Decide whether each statement below agrees with the text on z-value comparisons of L_V, answering yes or no and quoting the deciding words of the text verbatim. 1. In Figure 5, green diamonds show the z-values that compare L_V of @ with L_V of RT. 2. For whom, the larger z−@ value falls in the yellow area of regular patterns. 3. For who, the z−@RT values are higher than the earlier z−RT and z−@ values.

BEGIN Text section

We now perform a more thorough comparison in Figure 5, on the disparity of L_V in different frequency ranges. To this end, we calculate the standard z-values in two ways. First, to compare L_V of the full spike trains with L_V of only RT and also with L_V of only @ spike trains, $L_{V}^{R T}$ and $L_{V}^{@}$ , respectively, we introduce

\begin{array}{l} z (f_{U}) = \frac{μ (L_{V}^{k}) - μ_{0} (L_{V})}{σ (L_{V}^{k}) ∕ \sqrt{f_{U}^{k}}} & (3) \end{array}

Here, k in superscripts labels the interaction, e.g., either RT or @. Precisely, $L_{V}^{k}$ is determined based on a filtered spike train composed of the user timestamps of either RT or @, as already used in (Figures 4B,C). In addition, μ^k is the mean of $L_{V}^{k}$ , also presented in Figures 4B,C, and μ₀ is the mean L_V of the full spike train, given in Figure 4A.

FIGURE 5

Figure 5. Detail comparison between the temporal patterns of different interactions in each frequency range. While x−axis is the logarithmic average of frequency, e.g., (A) log₁₀〈a_U〉 for who and (B) log₁₀〈p_U〉 for whom, y−axis provides the calculation of three z-values (i) z−RT in black squares, the comparison of L_V of the full spike train with L_V of RT, (ii) z−@ in black circles, the same with L_V of @, and (iii) z−@RT in green diamonds, the comparison between L_V of @ and RT. All z-values are consistent with each other such that except moderate frequency range in (B), e.g., z−@ and z−@RT, we observe small z concluding that the temporal patterns in the similar frequency ranges are in a good agreement. The three distinct regions are colored due to the discovered patterns in calculating L_V in Figure 4. Orange shaded area describes the ranges of the bursty patterns (a_U and low p_U), purple area is for the Poisson random dynamics (moderate p_U), and yellow area covers the regular patterns (high p_U).

In Figure 5, black squares show z-values of RT and black circles describe z-values of @. For who in Figure 5A where L_V only presents bursty patterns (orange shaded area) and low a_U, we have small z-values proving the agreement of the temporal patterns suggested by L_V in the same a_U. However, for whom in Figure 5B where we have rich values of p_U compared to the values of a_U, while z-values are small in bursty patterns (low p_U, orange area) as also in who and in regular patterns (high p_U, yellow area), larger z−@ value (the black circle) is calculated in uncorrelated Poisson dynamics (moderate p_U, purple area). The disagreement of L_V with large z−@ indicates that even though L_V ≈ 1 in this region the results of @ are quite sensitive in the same p_U, which is not observed in z−RT (the black square).

Furthermore, we repeat the analysis across communication channels by comparing temporal patterns of RT and @ as follows

\begin{array}{l} z (f_{U}) = \frac{μ (L_{V}^{@}) - μ_{0} (L_{V}^{R T})}{σ (L_{V}^{@}) ∕ \sqrt{f_{U}^{@}}} & (4) \end{array}

The corresponding z-values, z−@RT are presented in green diamonds in Figure 5. Comparing to the previous z−RT and z−@, we now obtain even lower values for who (Figure 5A) showing a better agreement between RT and @ patterns. Moreover, we have a very similar trend for whom (Figure 5B) as before and so a large fluctuation is only observed in the purple area.

END Text section
BEGIN Data shown

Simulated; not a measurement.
{"formula": "MoNiP", "space_group": "P-62m", "property": "vacancy", "of": {"defect": "Ni vacancy", "charge": 0}, "method": {"name": "r²SCAN supercell, relaxed in a fixed cell", "program": "dft", "known_error": "In 25 pure metals the vacancy's energy was 0.3 eV from the measured one on average and up to 1.1 eV off; no alloy or metallic compound was checked, and of magnetic compounds only two oxides, whose O vacancies were 0.3 and 0.9 eV too high."}, "notes": ["It is in a supercell of 54 atoms that repeats every 9.5 Å.", "In the compound the chemical potential of Ni is at most its element's, and wherever it is lower, the vacancy costs less by as much."], "caution": "The crystal's structure or ground state is in some doubt; see the notes after the results.", "structure": {"cell": {"a": 5.809, "c": 3.735}, "sites": [["Mo", "3f", 0.414, 0, 0], ["Ni", "3g", 0.7492, 0, 0.5], ["P", "1a", 0, 0, 0], ["P", "2d", "1/3", "2/3", 0.5]], "relaxed_in": "r²SCAN", "starting_structure": "a measured one from the Crystallography Open Database"}, "values": {"formation_energy_with_its_atom_put_in_its_element_eV": 0.83, "the_same_with_no_atom_moved_eV": 1.05, "element_as": "ferromagnetic fcc Ni (space group Fm-3m)", "change_of_net_moment_muB": 0.0}, "ground_state": {"method": "r²SCAN", "program": "dft", "energy_above_hull_meV_per_atom": 0, "magnetic_order": "none"}, "notes_on_the_results": {"notes": ["Relaxing moves the nearest atoms: 4 P by 0.07 Å inwards on average; 2 Ni by 0.03 Å inwards.", "A learned potential (PET-OMat) gave DFT its first guess, and found no other low minimum by pushing the atoms around this vacancy.", "The remaining notes are on the crystal's structure and ground state.", "Learned potentials relaxed some other structures of this formula and put them higher, and DFT didn't calculate them, so one may still be lower."]}, "run_times": {"this_property": ["The learned potential PET-OMat, relaxations of a supercell with a vacancy (53 atoms, 1 defect position): 33 s on 16 vCPUs (AMD EPYC).", "r²SCAN relaxation in a fixed cell, 2 runs (3×3×3 k-mesh, 4 steps): 35 s (54 atoms) and 36 s (53 atoms) on 16 vCPUs (AMD EPYC).", "r²SCAN single point, 4 runs (53 atoms): from 27 s (3×3×3 k-mesh) to 2.1 min (6×6×6 k-mesh) on 16 vCPUs (AMD EPYC), summing to 4.4 min.", "r²SCAN single point, 2 runs (9 atoms): 11 s (162 k-points) and 34 s (1,296 k-points) on 4 vCPUs (AMD EPYC).", "Together these used 1.7 vCPU-hours.", "Its runs, timed or not, include those on the perfect crystal, but not any shared ones behind its element's energy."]}}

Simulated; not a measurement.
{"formula": "BaSrVF6", "space_group": "P-31c", "property": "band gap", "method": {"name": "HSE06, without phonons or spin–orbit coupling", "program": "dft", "known_error": "In our tests on 44 magnetic insulators of 3d metals, HSE06 missed the measured gap, mostly an edge of absorption, by 0.7 eV on average, and was usually too wide."}, "notes": ["Excitations within a partly filled d shell can absorb light far below this gap.", "The remaining notes are on the crystal's structure and ground state.", "r²SCAN+U can choose the wrong magnetic order, or give one to a crystal that really has none."], "caution": "The crystal's structure or ground state is in some doubt; see the notes after the results.", "structure": {"cell": {"a": 5.943, "c": 10.785}, "sites": [["Ba", "2b", 0, 0, 0], ["Sr", "2c", "1/3", "2/3", 0.25], ["V", "2d", "2/3", "1/3", 0.25], ["F", "12i", 0.0394, 0.3748, 0.6416]], "relaxed_in": "r²SCAN+U (U = 1 eV on V)", "starting_structure": "a calculated one from the Alexandria database"}, "values": {"band_gap_eV": 3.05, "gap_type": "direct", "valence_top_at": "Γ", "conduction_bottom_at": "Γ", "least_direct_gap_eV": 3.05, "sizes_of_the_largest_moments_within_atomic_spheres_μB": {"V": 2.29}}, "ground_state": {"method": "r²SCAN+U", "program": "dft", "energy_above_hull_meV_per_atom": 101, "band_gap_eV": 2.08, "magnetic_order": "ferromagnetic", "kind_of_order_is_decided_in_this_method": false}, "notes_on_the_results": {"notes": ["Both edges belong to the majority spin.", "The valence bands are as high at M, to within 0.01 eV.", "The remaining notes are on the crystal's structure and ground state.", "The magnetic order is undecided, since the lowest states are too close to rank with confidence.", "The gap depends on the order: in r²SCAN+U and on the same k-points, another state, with opposed spins and no net moment, has a gap that is 0.09 eV wider."]}, "run_times": {"this_property": ["HSE06 single point (18 atoms, 32 k-points, spin-polarised): 39 s on 16 vCPUs (AMD EPYC)."]}}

END Data shown

• _Answer to this exercise_
1. Yes: "z−@RT in green diamonds, the comparison between L_V of @ and RT"
2. No: "larger z−@ value (the black circle) is calculated in uncorrelated Poisson dynamics (moderate p_U, purple area)"
3. No: "Comparing to the previous z−RT and z−@, we now obtain even lower values for who (Figure 5A)"